In Luke chapter 15 we find three parables or stories that Jesus told. They are sometimes known as the Parables of the Lost. These three stories give us a glimpse of God’s heart towards those who are lost and need restoration with Him.
In the first parable about the lost sheep (Luke 15:4-7) Jesus talks about a shepherd leaving the 99 sheep and going out into countryside to go after the one that is lost. In verse five we see the joy that is expressed when the sheep is found and in verse seven Jesus likens this to the rejoicing in heaven for one sinner who repents. This parable teaches us as Christians that we need to have the same concern for the one individual person that God has. It teaches that we should go out and look for those who have wandered away from the faith and that we can’t stay in the confines of the church and expect people to back come to us. We need to go out into the “fields” and invite people back into fellowship with God and other Christians.
The second parable talks about a lady who loses one of her ten silver coins (Luke 15:8-10). This parable explains the lengths that she goes to find the coin. In this parable we see the importance of finding what is lost to God. In the case of the parable it is a coin, but in reality Jesus is talking a lost person. A person who is alone and separated from God. In these first two parables Jesus provides a clear example for us to follow and shows that finding lost “sheep” and missing “coins” is a disciple’s priority.

+ + + +

• [Exercise description]
Using the passage on the parables in Luke chapter 15, answer these questions briefly.
1. By what name are the three stories sometimes known?
2. How many sheep does the shepherd leave to go after the lost one?
3. What does the lady in the second parable lose?

• [Available data]
+ + + +

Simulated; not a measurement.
{"formula": "NpOsSi", "space_group": "Pnma", "property": "electric field gradients and quadrupole couplings", "method": {"name": "r²SCAN", "program": "dft", "known_error": "In our tests on 74 crystals, none a known magnet or with a U, 83 quadrupole couplings lay typically 10% from the measured ones, but small ones can be far off, and in four salts with nearly degenerate d orbitals Fe's Mössbauer splittings were mostly 1.6 to 3 times too large."}, "notes": ["The gradients are for atoms at rest. Vzz is the tensor's principal value of largest size. A coupling is the size of eQVzz/h, for the isotope's tabulated quadrupole moment Q (Stone, IAEA, INDC(NDS)-0833, 2021). The gradients are calculated with harder PAW data than usual, which can change the gradients at elements other than Os by about a tenth.", "Spin–orbit coupling is left out, which can move the gradients at and beside Np and Os. In our tests it moved some heavy elements' by next to nothing, and Bi's in Bi₂Se₃ by over half.", "The remaining notes are on the crystal's structure and ground state.", "A partly filled 5f shell has several states in r²SCAN, and a calculation can end in one that is up to 0.1 eV per atom above the lowest, with another gap and another ranking of the magnetic orders. In our tests, r²SCAN's volumes for metals with moments on uranium, plutonium or americium ran from 6% too small to 15% too large.", "The ground state's moments on neptunium are the spins alone, without the orbital moments that spin–orbit coupling brings. The real moments on neptunium, and their order, may be quite different, and in many such metals they vanish.", "DFT can miss strong correlation in the 5f bands of neptunium, so the real states at the Fermi level may be quite different.", "r²SCAN can give a metal moments that are too large, or that the real one lacks, and can choose the wrong order."], "caution": "Some of these results are doubtful; see the notes after them.", "values": {"sites": {"Np": {"Vzz_1e21_V_per_m2": null}, "Si": {"Vzz_1e21_V_per_m2": 1.81, "asymmetry": 0.9}}}, "structure": {"cell": {"a": 7.222, "b": 4.321, "c": 6.862}, "sites": [["Np", "4c", 0.0207, 0.25, 0.1728], ["Os", "4c", 0.3565, 0.25, 0.9294], ["Si", "4c", 0.1954, 0.25, 0.6115]], "relaxed_in": "r²SCAN", "starting_structure": "a calculated one from the Alexandria database"}, "ground_state": {"method": "r²SCAN", "program": "dft", "energy_above_hull_meV_per_atom": 0, "magnetic_order": "antiferromagnetic"}, "notes_on_the_results": {"notes": ["In 10²¹ V/m², Vzz comes out as −25.2 (asymmetry 0.91) at Np. That isn't given as a value, since the f shell may be partly filled, and this calculation can't be relied on for which of its orbitals are filled.", "By Löwdin's projections, Os's d orbitals hold 7.05 electrons, and dxy + dx²−y² − (dxz + dyz)/2 − dz² is +0.10, with z along the axis of Vzz. These counts move charge from anions to cations, so they compare only between sites with like neighbours, and to about 0.03 electron. A positive imbalance makes Vzz more positive, but uneven p orbitals, which aren't counted, often outweigh it.", "At Si, a coarser mesh of k-points may change the gradient by up to a quarter, or by 0.04 × 10²¹ V/m² where it is small.", "The gradients are those of the magnetic state, whose order, uneven filling of the orbitals or slight distortion can give a site a gradient or an asymmetry that the structure's symmetry forbids. Where it makes a site's atoms differ, the largest is given. Vzz runs from +8.52 to +9.77 at Os and from −25.2 to +24.6 at Np. An NQR line leaves out the hyperfine field of that order, which would split it.", "Where the asymmetry is near 1, Vzz's sign and axis say little.", "The remaining notes are on the crystal's structure and ground state.", "In its magnetic order, a distortion strains the crystal by up to 0.3%, which is averaged out in the structure that is given."]}, "run_times": {"this_property": ["r²SCAN single point with electric field gradients (24 atoms, 440 k-points, spin-polarised, 800 eV cutoff): 14 min on 32 vCPUs (Intel Xeon).", "r²SCAN single point with electric field gradients (24 atoms, 216 k-points, spin-polarised, 800 eV cutoff): 20 min on 16 vCPUs (Intel Xeon).", "r²SCAN single point (24 atoms, 216 k-points, spin-polarised): 8.1 min on 16 vCPUs (Intel Xeon).", "Together these used 15 vCPU-hours."]}}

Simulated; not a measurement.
{"formula": "CoSn", "space_group": "P6/mmm", "property": "surface energy and work function", "of": {"face": "(1 0 -1 0)", "termination": "half a plane of CoSn, with Sn at 1.51 Å beneath it as cut"}, "method": {"name": "r²SCAN on a slab", "program": "dft", "known_error": "In our r²SCAN tests on four faces of Fe and Ni, work functions were 0.25 to 1.0 eV too low, and Fe's mean surface energy matched measurement; other magnets' are untested."}, "notes": ["The slab was started in the crystal's magnetic order, and no other was tried at the face.", "The surface stress is rough: in our test on one face of a metal, it went from 0.8 to 1.9 N/m with the mesh and the thickness.", "The moments are sizes, for each element's outermost atoms, however deep those lie. Each is within a sphere whose radius is about 0.4 of its atom's shortest bond, so a change in that bond at the face changes the value by that alone.", "The cut leaves half of one plane on each side, and a face that ends in a whole plane can have very different values.", "The cut breaks 17.6 Co–Sn (2.59 to 2.65 Å), 8.8 Co–Co (2.59 to 2.65 Å) and 4.4 Sn–Sn (3.03 Å) bonds per nm², for the two new faces together.", "The slab is bare and stoichiometric. A learned potential (PET-OMat) chose its cut and starting positions, from which r²SCAN relaxed it. A reconstruction may have been missed, and no other thickness was tried.", "The values leave out spin–orbit coupling.", "The remaining notes are on the crystal's structure and ground state.", "r²SCAN puts the magnetic metals Cr, Fe and Co too low in energy beside many of their compounds, so one that has been made can seem unstable, most of all where that element is among its competing phases. r²SCAN puts grey tin, the reference for Sn, about 0.1 eV per atom too far below white tin, the metal (against the real difference in Mehl et al., arXiv:2010.07168). So a metal's formation energy can be about 0.1 eV too high for each Sn atom, as our fit to measured intermetallics also finds, with a wide scatter. That changes its energy above the hull only where elemental Sn is a competing phase.", "r²SCAN can give a metal moments that are too large, or that the real one lacks, and can choose the wrong order."], "caution": "The crystal's structure or ground state is in some doubt; see the notes after the results.", "structure": {"cell": {"a": 5.256, "c": 4.289}, "sites": [["Co", "3f", 0.5, 0, 0], ["Sn", "1a", 0, 0, 0], ["Sn", "2d", "1/3", "2/3", 0.5]], "relaxed_in": "r²SCAN", "starting_structure": "a calculated one from the Materials Project", "slab": {"atoms": 36, "thickness_A": 13.5, "surface_cell": {"a": 5.3, "b": 8.58, "gamma": 90.0}}}, "values": {"surface_energy_J_per_m2": 1.17, "work_function_eV": 4.35, "tensile_surface_stress_averaged_over_directions_N_per_m": 1.6, "outer_atoms_move_out_from_slab_middle_A": {"Co": -0.16, "Sn": 0.01}, "moment_within_spheres_of_topmost_atoms_μB": {"Co": 1.29}, "their_moment_within_spheres_in_the_crystal_μB": {"Co": 1.1}}, "ground_state": {"method": "r²SCAN", "program": "dft", "energy_above_hull_meV_per_atom": 52, "magnetic_order": "antiferromagnetic"}, "notes_on_the_results": {"notes": ["Another cut of this face gives 1.26 J/m², as the mean of its two sides.", "The remaining notes are on the crystal's structure and ground state.", "Learned potentials relaxed some other structures of this formula and put them higher, and DFT didn't calculate them, so one may still be lower.", "A non-collinear magnetic order, of which none was calculated, is likely to be lower.", "In its magnetic order, a distortion strains the crystal by up to 1.6% and shifts atoms by up to 0.02 Å, which is averaged out in the structure that is given."]}, "run_times": {"this_property": ["The learned potential PET-OMat, first guess at the structure, which DFT may not use (12 atoms): 9 s on 4 vCPUs (Intel Xeon).", "The learned potential PET-OMat, screening and relaxations of candidate slabs, 3 runs (at most 96 atoms): from 48 s (1 face) to 2.2 min (12 faces) on 16 vCPUs (Intel Xeon), summing to 3.8 min.", "r²SCAN relaxation in a fixed cell, with its SCF unconverged, 4 runs (spin-polarised, cell with vacuum): from 15 min (36 atoms, 35 k-points) to 62 min (48 atoms, 21 k-points) on 16 vCPUs, summing to 2.0 h.", "r²SCAN relaxation in a fixed cell, 3 runs (spin-polarised, cell with vacuum): from 42 min (24 atoms, 49 k-points, 5 steps) to 4.0 h (48 atoms, 21 k-points, 13 steps) on 16 vCPUs (AMD EPYC), summing to 5.9 h.", "r²SCAN relaxation in a fixed cell, 3 runs (spin-polarised, cell with vacuum): from 67 min (36 atoms, 35 k-points, 5 steps) to 3.7 h (48 atoms, 21 k-points, 6 steps) on 32 vCPUs, summing to 6.1 h.", "r²SCAN single point, with its SCF unconverged, 5 runs (spin-polarised): from 9.0 min (12 atoms, 1,155 k-points) to 45 min (36 atoms, 77 k-points, cell with vacuum) on 16 vCPUs (AMD EPYC), summing to 1.8 h.", "r²SCAN single point, with its SCF unconverged, 2 runs (48 atoms, 55 k-points, spin-polarised, cell with vacuum): 47 min to 1.7 h each on 32 vCPUs (AMD EPYC).", "r²SCAN single point, 7 runs (spin-polarised): from 12 min (12 atoms, 1,155 k-points) to 60 min (36 atoms, 77 k-points, cell with vacuum) on 32 vCPUs, summing to 3.7 h.", "r²SCAN single point, 4 runs (12 atoms, spin-polarised): from 61 s (968 k-points) to 4.7 min (1,155 k-points) on 16 vCPUs (AMD EPYC), summing to 10 min.", "r²SCAN single point, out of memory (48 atoms, 55 k-points, spin-polarised, cell with vacuum): 5 s on 32 vCPUs (AMD EPYC).", "Together these used 554 vCPU-hours.", "These runs were for 6 cuts of its faces together."]}}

+ + + +

• [Answer to this exercise]
1. The Parables of the Lost
2. 99
3. One of her ten silver coins